VI. Differential Fluid Flow
Learning Objectives
- Develop most of the common mathematical tools required for modeling potential flows
- Summarize vector calculus definitions (gradient, divergence, curl, etc.) and translate them into tensor notation
- Appreciate importance of vector identities
- Develop a definition of the material derivative in Cartesian and Cylindrical coordinates
- Explore potential flow methods and solutions
- Establish formulation of the Continuity Equation visually and in equation form
- Define the streamfunction visually and in equation form
- Define the equipotential function and its relationship to the streamfunction
- Gain proficiency in understanding the basic potential flows, including uniform flow, source/sink flow, and vortex flow
- Expand upon basic flows to develop superpositions — Rankine oval, doublet, uniform flow over a cylinder
This chapter was revised and remixed from Intermediate Fluid Mechanics by James Liburdy which is licensed under a CC BY NC SA 4.0 International License., except where otherwise noted.
In this chapter, we embark on an exploration of the mathematical foundations of potential flow theory, a fundamental area of fluid dynamics that models flows where viscosity can be neglected. Potential flow theory provides insight into a variety of flow patterns in both natural and engineered systems, making it an essential tool for fields ranging from aerodynamics to hydrodynamics.

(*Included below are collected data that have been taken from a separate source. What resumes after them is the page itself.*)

DFT results

PET-OMat-S (machine-learned potential) predicts that monoclinic intermetallic Au<sub>7</sub>Al<sub>3</sub> in C2/m (remark: without LO-TO splitting) has a top zone-centre optical mode of 289 1/cm. PET-OMat-S (machine-learned potential) gives Au4Ni3 in Cm (remark: without LO-TO splitting) a top zone-centre optical mode of 192 1/cm. SevenNet-0 (machine-learned potential) predicts that tetragonal intermetallic Mg<sub>3</sub>AuAg<sub>2</sub> in P4/mmm (remark: without LO-TO splitting) has a top zone-centre optical mode of 234 1/cm. PET-OMat-S (machine-learned potential) predicts that TaNb2MoC4 in Cm (remark: without LO-TO splitting) has a top zone-centre optical mode of 669 1/cm.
DFT results

- EuIr2Ti2 (I4/mmm): DFT-PBEsol (remark: without LO-TO splitting) highest phonon wavenumber at q = 0 (without LO–TO splitting) 295 cm^-1
- ILa3O4 (P4/mmm): PET-MAD-S 1.6 (machine-learned potential) minimum optical phonon frequency ω_min at the Γ point (imaginary modes negative) 52.67 cm^-1
- InGa5Se5S (Cm), at 1 GPa: MS-B86bl calculated direct band gap 1.212 eV
- CsI6In2La (R3), +1.6% (0001) biaxial strain: LDA (VWN) calculated direct band gap 2.158 eV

{"compound": "MgAl2Se4", "space_group": "P-42m", "system": "P substituting for Se, 1 in 16", "method": "r²SCAN", "substitutional energy [eV]": 2.0}
{"compound": "AlGaInAs₃", "space_group": "C2, no. 5", "system": "Sb_{As} center (next to 1 Al, 1 Ga and 2 In), sublattice concentration 1/18", "method": "N12", "remark": "doubtful: it includes the strain energy of another functional's geometry", "substitutional energy [eV]": 0.6}
{"compound": "L12 SnNi₃", "space_group": "Pm3̄m, no. 221", "system": "As_{Sn} center, sublattice concentration 1/8", "method": "GGA-PBEsol", "substitutional energy [eV]": 0.1}
{"compound": "CdGe2O5", "space_group": "P-1", "system": "Bi substituting for Cd, 1 in 4", "method": "mBEEF", "remark": "doubtful: it includes the strain energy of another functional's geometry", "substitutional energy [eV]": 2.0}
{"compound": "In₅Ag₄", "space_group": "C2/m, no. 12", "system": "Ga_{In} center (10-fold site), sublattice concentration 1/15", "method": "r²SCAN", "substitutional energy [eV]": 0.1}
{"compound": "ordered PbSe₀.₇₅Te₀.₂₅", "space_group": "Imm2, no. 44", "system": "Sb_{Pb} center (site 2 of 3), sublattice concentration 1/16", "method": "MS1", "remark": "doubtful: it includes the strain energy of another functional's geometry", "substitutional energy [eV]": 1.2}
{"compound": "SnGe2Si5", "space_group": "Pm", "system": "Ga substituting for Ge (next to 3 Si and 1 Sn), 1 in 8", "method": "PET-OMAD-S (machine-learned potential)", "substitutional energy [eV]": 0.2}
{"compound": "zeta′-SnAu₅", "system": "Hf_{Au} center (next to 10 Au and 2 Sn), sublattice concentration 1/20", "method": "GGA-PBEsol", "remark": "doubtful", "substitutional energy [eV]": -1.3}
First-principles data

Within WC, γ-silicon nitride (at 15 GPa) (remark: doubtful: it includes the strain energy of another functional's geometry) is found to have a ΔH relative to P63/m of -167.7 meV per atom.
DFT results

crystal & space group & method & remark & ΔE$_{mix}$ vs. R3m Al$_2$TeSe and R3m Ga$_2$TeSe [meV per atom] \\
\hline
ordered Al$_{0.5}$Ga$_{0.5}$Te$_{0.5}$Se$_{0.5}$ & Pm & PBE+D4 & doubtful: it includes the strain energy of another functional's geometry & -14.11 \\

With PBEsol+DMFT at 600 K with a fixed double counting, paramagnetic, we obtain for full-Heusler Fe₂VSi a paramagnet's gap by DMFT of 0.0 eV, a mass enhancement by DMFT of 1.86, an electronic heat capacity coefficient γ by DMFT, per formula unit of 24.0 mJ/(mol K²), a largest instantaneous local moment along one axis by DMFT of 1.76 μB and a lasting local moment by DMFT of 0.59 μB.
With PBEsol+DMFT at 600 K with a fixed double counting, paramagnetic, we obtain for TaNiTe2 (Pmna) a paramagnet's gap by DMFT of 0.0 eV, a mass enhancement by DMFT of 1.10, an electronic heat capacity coefficient γ by DMFT, per formula unit of 4.7 mJ/(mol K²), a largest instantaneous local moment along one axis by DMFT of 0.98 μB and a paramagnet's largest lasting local moment along one axis by DMFT of 0.00 μB.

Simulation summary

HSE06+SOC predicts that BiTe2 [C2/m] has an electron effective mass of 0.12 m₀.
r2SCAN+U+rVV10 predicts that Na3VCl6 [C2, no. 5] has an occupation n_3d per V atom of 3.3, a DOS-weighted average of E − E_VBM over occupied V 3d states of -1.80 eV, an occupation n_3p per Cl atom of 5.6 and a DOS-weighted average of E − E_VBM over occupied Cl 3p states of -2.17 eV.
r2SCAN+rVV10 gives C19H17NaO19Zn3 [P1, no. 1] an electron effective mass along a of 16 m₀ and an effective electron mass at 11° to the b* axis of 29 m₀.
hybrid DFT (HSE06) gives Na2LiScCl6 [R3, no. 146] a calculated smallest direct gap of 5.67 eV and a calculated E_g (with SOC) of 5.60 eV.
DFT (r2SCAN) gives Zr2Fe3Si [P63/mmc] a spectral width of the indefinite-permittivity range of 0.00 eV and an average interband contribution to Im(ε) in the 800–2500 nm range of 42.
r2SCAN+rVV10 predicts that CsCuZrTe2S [Cmcm] has an energy above the convex hull of 28 meV/atom, a cohesive energy (E_coh) of 4.29 eV atom⁻¹, a D_calc of 5.59 g/cm3 and a formation energy per atom including spin-orbit coupling of -1.128 eV atom⁻¹.
DFT (r2SCAN) gives LaRhC2 [Cc, no. 9] an optical absorption per unit volume of a small spherical particle in water between 400 and 700 nm of 11 μm²/μm³ and an optical absorption per unit volume of a small spherical particle in water between 700 and 1350 nm of 2.3 μm²/μm³.
DFT (r2SCAN) predicts that LaScPt2Zn2 [P-3m1] has a reflectivity (450 nm) of 43 %, a reflectivity (550 nm) of 53 %, a reflectivity (633 nm) of 59 % and a reflectivity (650 nm) of 59 %.
DFT (r2SCAN) gives Ni2TiGa [P63/mmc, no. 194] an abs(C_Q) for Ti of 50.6 MHz, a highest Ti NQR frequency of 10.8 MHz, a gallium electric field gradient (V_zz) of -6.76 ×10²¹ V/m², a quadrupole asymmetry parameter for gallium of 0.00, an abs(C_Q) for Ga of 27.9 MHz and a highest Ga NQR frequency of 14.0 MHz.
r2SCAN+rVV10 gives Sr2CuAu3Sb4 [P-4m2, no. 115] an average interband contribution to Im(ε) in the 800–2500 nm range of 15.
DFT (r2SCAN) gives BaNiRhCu [R3m, no. 160] a calculated electronic band gap of 0.00 eV.
DFT (r2SCAN) predicts that phenakite-type Li2BeF4 has a beryllium electric field gradient (V_zz) of 0.041 ×10²¹ V/m², a quadrupole asymmetry parameter for beryllium of 0.96, an abs(C_Q) for Be of 0.052 MHz and a highest Be NQR frequency of 0.030 MHz.
r2SCAN+rVV10 predicts that AuTlSb [Pna21, no. 33] has a ΔE_f of -0.10 eV atom⁻¹.
DFT (r2SCAN) predicts that PaP2 [P4/nmm, no. 129] has a ρλ along the worst axis of 63.2 ×10⁻¹⁶ Ω m².
DFT (r2SCAN) predicts that Ba8CuSi16 [Pm, no. 6] has a ρλ along the worst axis of 522 ×10⁻¹⁶ Ω m².
DFT (r2SCAN) gives C20H18Br4Cl2I2N2O2 [P-1, no. 2] a r2SCAN band gap without spin-orbit coupling of 1.08 eV.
{"compound": "In2 Mg1 Sr8", "space_group": "No. 71", "method": "DFT (r2SCAN)", "Sr–Sr nearest-neighbor distance [Å]": 3.46, "Sr–In nearest-neighbor distance [Å]": 3.59, "Sr–Mg nearest-neighbor distance [Å]": 3.68}
{"compound": "K2Be2Si3O9", "space_group": "P21/c", "method": "r2SCAN shifted to the HSE06 gap", "direct absorption onset at α = 1 μm⁻¹ [eV]": 7.65, "calculated absorption onset energy minus bandgap [eV]": 0.99, "direct absorption onset at α = 10 μm⁻¹ [eV]": 8.65, "optical absorption coefficient for vertical transitions at a wavelength of 589 nm [per μm]": 0.00, "ideal solar conversion efficiency of a 0.5 micron thick PV cell without phonon-assisted absorption [%]": 0.0}
{"compound": "Nd3FeO6", "space_group": "Cmc21", "method": "r2SCAN+U shifted to the HSE06 gap", "long-wavelength index of refraction": 1.99, "ion-clamped dielectric constant": 3.96, "refractive index at 589 nm": 2.03, "zero-frequency electronic birefringence Δn(0)": 0.030, "Δn at 589 nm": 0.033, "Abbe number": 33}
{"compound": "Cl5 Np1 Rb1", "space_group": "No. 15", "system": "237Np Mössbauer effect", "method": "DFT (r2SCAN)", "Np Mössbauer shift δ (w.r.t. NpAl2) [mm/s]": -3}
{"compound": "Na2 Pu1 Se3", "space_group": "No. 12", "method": "r2SCAN+rVV10", "E_hull [meV atom⁻¹]": 0.0, "cohesive energy [eV atom⁻¹]": 3.88, "density [g/cm³]": 5.71, "formation enthalpy with spin-orbit coupling [eV atom⁻¹]": -1.550}
{"compound": "C18H17NO", "space_group": "No. 2", "method": "r2SCAN+rVV10", "m_e* (18° from [100]) [m0]": 1.1, "electron mass 18° off the ab-plane normal [m0]": 11, "conduction-band effective mass 2° off the ac-plane normal [m0]": 15}
{"compound": "O14 Tl3 V5", "space_group": "No. 157", "method": "r2SCAN shifted to the HSE06 gap", "direct absorption onset at α = 1 μm⁻¹ [eV]": 2.98, "calculated absorption onset energy minus bandgap [eV]": 0.05, "direct absorption onset at α = 10 μm⁻¹ [eV]": 3.36, "optical absorption coefficient for vertical transitions at a wavelength of 589 nm [per μm]": 0.00, "ideal solar conversion efficiency of a 0.5 micron thick PV cell without phonon-assisted absorption [%]": 4.8}
{"compound": "Br6 Rb1 Sc1 V1", "space_group": "No. 163", "method": "r2SCAN+U+rVV10", "atomic volume [Å3/atom]": 33.8}
{"compound": "Mg4FeO5", "space_group": "P-1", "method": "hybrid DFT (HSE06)", "calculated E_gap [eV]": 2.86}
{"compound": "Bi1 P3 Sc4", "space_group": "No. 194", "method": "DFT (r2SCAN)", "enthalpy of formation [eV atom⁻¹]": -1.48}
{"compound": "Ga3 Ru1 Tm1", "space_group": "No. 221", "method": "DFT (r2SCAN)", "remark": "metallic, and in good metals electrons carry most of the heat", "κ_e (Wiedemann–Franz, 300 K) [W/m·K]": 23, "B/G ratio": 1.92, "longitudinal acoustic velocity [km s⁻¹]": 4.76, "transverse wave speed c_T [km s⁻¹]": 2.64, "v_m [km s⁻¹]": 2.94, "Debye temperature [K]": 341, "glass limit of κ_lat [W/m·K]": 0.85}
{"compound": "Gd6 Mo1 O12", "space_group": "No. 148", "method": "DFT (r2SCAN)", "hole effective mass m_h* in the (001) plane [m0]": 4.6, "hole eff. mass (c direction) [m0]": 11}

| compound | space group | functional | lowest optical-branch frequency at the BZ center (negative for an imaginary mode) [1/cm] |
|---|---|---|---|
| HfTi₅In₆ intermetallic | Immm, #71 | SevenNet-l3i5 (machine-learned potential) | 67.65 |
| Pd₄Cu₅ intermetallic | I4/mmm, #139 | EAM (force field) | 105.4 |
| RuCoNi2 | R-3m | DFT-PBEsol | 109.6 |
| LaIr₂Al₂ intermetallic | P4/nmm, #129 | PET-OMat-S (machine-learned potential) | 41.84 |
| tungsten platinum germanide WPt₂Ge₃ | Pmc2₁, #26 | PET-OMAD-S (machine-learned potential) | 63.32 |
| AgCu9 | C2/m | DFT-PBEsol | 81.70 |
| Hf₃Rh₂PdGaAl₂ | Amm2, #38 | PET-MAD-S 1.6 (machine-learned potential) | 97.37 |
| CdHg2Zn2Te5 | I-4m2 | DFT-PBEsol | 19.67 |
| Cr₈Ru₅ intermetallic | R3̄m, #166 | DFT-PBEsol | 96.60 |
| barium magnesium oxide BaMgO₂ | Pnma, #62 | DFT-PBEsol | 18.16 |
| K2PtSb2 | Cmcm | DFT-PBEsol | -29.61 |
| Ti₂VSi₂Ge | Cmmm, #65 | DFT-PBEsol | 59.05 |
| HfZrBi intermetallic | I4mm, #107 | MACE-MPA-0 (machine-learned potential) | 96.10 |
| titanium silicide Ti₈Si | I4/mmm, #139 | PET-OMat-S (machine-learned potential) | 126.7 |
| Cr₃Co intermetallic | Cmcm, #63 | MEAM (force field) | 90.07 |
| YPt₂Al intermetallic | R3̄m, #166 | DFT-PBEsol | 111.1 |
| palladium tin selenide PdSnSe₂ | R3̄m, #166 | PET-OMat-S (machine-learned potential) | 77.21 |
| Cu2AlBSe4 | I-4 | PET-MAD-S 1.6 (machine-learned potential) | 68.49 |
| AgSeO₃ | P2₁/m, #11 | rVV10 | 29.41 |
| V₂RhPd₂ intermetallic | I4/mmm, #139 | PET-OMat-S (machine-learned potential) | 93.09 |
| aluminum molybdenum oxide Al₂MoO₆ | P4₂/mnm, #136 | PET-MAD-S 1.6 (machine-learned potential) | 73.34 |
| Rh3Co7 | Amm2 | SevenNet-l3i5 (machine-learned potential) | 83.28 |
| CaTi2Ir3 | P4/mmm | DFT-PBEsol | 64.55 |
| In₂AlN₂As | Imm2, #44 | SevenNet-0 (machine-learned potential) | 76.70 |
| Cu₂ZnSiS₃Se | Cm, #8 | DFT-PBEsol | 74.99 |
| FePtCu₂ intermetallic | I4̄m2, #119 | EAM (force field) | 146.1 |
| ordered W₀.₂Mo₀.₈S₂ | Cm, #8 | rVV10 | 68.12 |
| PtAuGa2 | Pmc21 | DFT-PBEsol | 54.07 |
| Fe₂Pt₂Ni₅ intermetallic | C2/m, #12 | DFT-r2SCAN | 71.28 |
| Hg5SeTe4 | Cm | Stillinger-Weber (force field) | 21.89 |
| Ti₄AlSiC₂ | P6̄m2, #187 | PET-OMat-S (machine-learned potential) | 103.9 |
| WMo4Si3 | I4/mcm | DFT-PBEsol | 118.7 |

* tetragonal ordered Sn$_{0.5}$Ge$_{0.5}$C$_{7}$ [#115], at 8 GPa: PBE+D3 calculated band gap 1.7 eV
* trigonal In$_{3}$Sb$_{2}$As [#156]: DFT-PBE calculated band gap 0.0 eV
* W2TiTaO8 [Cm], on the lattice of W2TiVO8: DFT-r2SCAN calculated band gap 0.0 eV
* rhombohedral ScRuFe$_{2}$O$_{6}$ [#146]: DFT-PBE calculated band gap 0.0 eV
* wurtzite AlSb, +4.5% shear strain between [11-20] and [0001]: GW (G₀W₀@PBE) calculated band gap 1.4 eV [experimental value: unstrained AlSb (sphalerite, F-43m): band gap 1.6 eV (298 K)]
* rhombohedral LaScAl$_{2}$O$_{6}$ [#155]: DFT-r2SCAN calculated band gap 4.5 eV
* orthorhombic Ga$_{5}$BAsSb$_{5}$ [#25]: DFT (LDA) calculated band gap 0.0 eV
* rock-salt AgCl [Fm-3m], +3% biaxial strain in the (110) plane: GW (G₀W₀@PBE) calculated band gap 2.3 eV [experimental value: unstrained AgCl (Fm-3m): band gap 3.2 eV (298 K)]
* monoclinic ordered Sn$_{0.5}$Ge$_{0.5}$S$_{0.25}$Se$_{0.75}$ [#6]: GW (G₀W₀@PBE) calculated band gap 0.8 eV
* tetragonal AlBP$_{2}$ [#115]: GW (G₀W₀@PBEsol) calculated band gap 1.4 eV
* low-temperature argyrodite Ag$_{8}$SnSe$_{6}$: DFT-PBE calculated band gap 0.0 eV [experimental value: optical gap 0.83 eV (β', 295 K, absorption edge)]
* trigonal ordered Sn$_{0.25}$Si$_{0.25}$Ge$_{0.5}$ [#156]: DFT-PBEsol calculated band gap 0.0 eV
* orthorhombic YAgSTe [#25], -2% biaxial strain in the (001) plane: WC calculated band gap 0.2 eV
* tetragonal ordered In$_{0.125}$Al$_{0.875}$N [#123], +2% biaxial strain in the (001) plane: HSE06@PBE calculated band gap 3.7 eV
* Bi2Te3, sheet, +1% biaxial strain in its plane: DFT (LDA) calculated band gap 0.8 eV
* orthorhombic LiSiNO [#29], -3.6% uniaxial strain along [010], other dimensions held: PBE+D3 calculated band gap 5.6 eV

DFT results

r2SCAN meta-GGA predicts that LiCu2TaSe2S2 (space group P2) (remark: doubtful) has an average electron effective mass of 0.99 m_0. HSE06+D3 gives a sheet of In2TeSe (space group Cm) (2 layers) an average electron effective mass of 0.35 m_0. mBJ predicts that CuNbO3 (space group R-3) (remark: doubtful) has an average electron effective mass of 3.04 m_0. GGA-PBEsol predicts that LiCd₂GaSe₂S₂ (space group Fmm2, No. 42) has an average electron effective mass of 0.17 m_0. r2SCAN meta-GGA predicts that MgLu₂TiO₆ (space group P2₁/c, No. 14) has an average electron effective mass of 1.95 m_0. HSE06+D3 gives a sheet of InGaSSe (space group P3m1) (1 layer) an average electron effective mass of 0.21 m_0. GGA-PBEsol gives ordered SrGaTa₀.₅Nb₀.₅O₅ (space group P-1, No. 2) an average electron effective mass of 0.84 m_0. GGA-PBEsol gives Cd₅ZnS₄TeSe (space group Pm, No. 6) an average electron effective mass of 0.08 m_0. AK13 predicts that ScInGaCrO6 (space group R3) (remark: doubtful) has an average electron effective mass of 2.51 m_0. r2SCAN meta-GGA gives ordered PbSnSTe₀.₂₅Se₀.₇₅ (space group Cm, No. 8) an average electron effective mass of 0.15 m_0. HSE12s predicts that an atomically thin sheet of Mo₃S₃SeTe₂ (space group Cm, No. 8) (1 layer) (remark: doubtful) has an average electron effective mass of 0.66 m_0. r²SCAN+D3(BJ) predicts that Al5GaSe6 (space group Cm) (remark: doubtful) has an average electron effective mass of 0.44 m_0. vdW-DF gives InSbSTe₂ (space group Pm, No. 6) an average electron effective mass of 0.22 m_0. r2SCAN meta-GGA predicts that BaPbCl4 (space group P4/mmm) has an average electron effective mass of 0.46 m_0. TM gives WMoS3Se (space group P2/m) (remark: doubtful) an average electron effective mass of 0.60 m_0. HSE06+D3 gives a sheet of MgBi2Te4 (space group R-3m) (1 layer) an average electron effective mass of 0.11 m_0. DFT-LDA predicts that Bi₂SeO₆ (space group Ccce, No. 68) has an average electron effective mass of 0.44 m_0. DFT-LDA gives RbSc₅Te₇Se (space group Cm, No. 8) (remark: doubtful) an average electron effective mass of 0.51 m_0. GGA-PBEsol gives ordered ZnS₀.₄Te₀.₆ (space group I-4m2, No. 119) an average electron effective mass of 0.10 m_0. GGA-PBEsol gives ordered Hg₀.₂Zn₀.₈Se₀.₂Te₀.₈ (space group Cm, No. 8) an average electron effective mass of 0.06 m_0. GGA-PBEsol predicts that Cd₂HgS₂Se (space group Cmc2₁, No. 36) has an average electron effective mass of 0.05 m_0. GGA-PBEsol gives MgSiO3 (space group Cm) an average electron effective mass of 0.39 m_0. HSE12s predicts that CdGeBr4 (space group C2/m) has an average electron effective mass of 0.47 m_0. GGA-PBEsol predicts that CsIF (space group I4/mmm, No. 139) has an average electron effective mass of 0.86 m_0.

compound & functional & remark & thermopower at 300 K [μV/K] \\
\hline
Ti-Zr-Al metallic glass (32 at.% Zr and 12 at.% Al, balance Ti) & r2SCAN meta-GGA & a learned potential made the glass; some cells are partly ordered; not converged & 2.3 \\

Our journey begins by equipping you with the mathematical tools necessary to model potential flows effectively. We will start by revisiting core concepts of vector calculus—such as gradient, divergence, and curl—and translating these into tensor notation for broader application and clarity in more complex fluid systems. Understanding vector calculus also necessitates an appreciation for the importance of vector identities, which provide relationships and simplifications critical for flow analysis.
An essential concept in fluid dynamics, the material derivative—capturing how quantities change with the movement of fluid elements—will be developed in both Cartesian and cylindrical coordinate systems. This concept lays the groundwork for the Continuity Equation, which represents the conservation of mass in a flow field. Through visual representations and mathematical formulations, we will derive and understand this foundational equation.
The chapter also introduces two key functions in potential flow theory: the streamfunction and the equipotential function. These functions describe flow characteristics visually and mathematically, providing a way to visualize and quantify the flow’s behavior. We will explore the interplay between these functions and their critical role in understanding and manipulating potential flows.
From here, we delve into some basic potential flows, including uniform flow, source/sink flow, and vortex flow. Mastery of these flows sets the stage for constructing more complex flow patterns using superposition methods. Through combining elementary flows, we will study configurations such as the Rankine oval, doublet, and uniform flow over a cylinder—configurations essential for understanding flow behavior around bodies.
By the end of this chapter, you will be able to construct, analyze, and interpret a wide range of potential flows. This foundation not only enhances your fluency in fluid dynamics but also prepares you for using potential flow modeling for describing the ocean and its interaction with structures.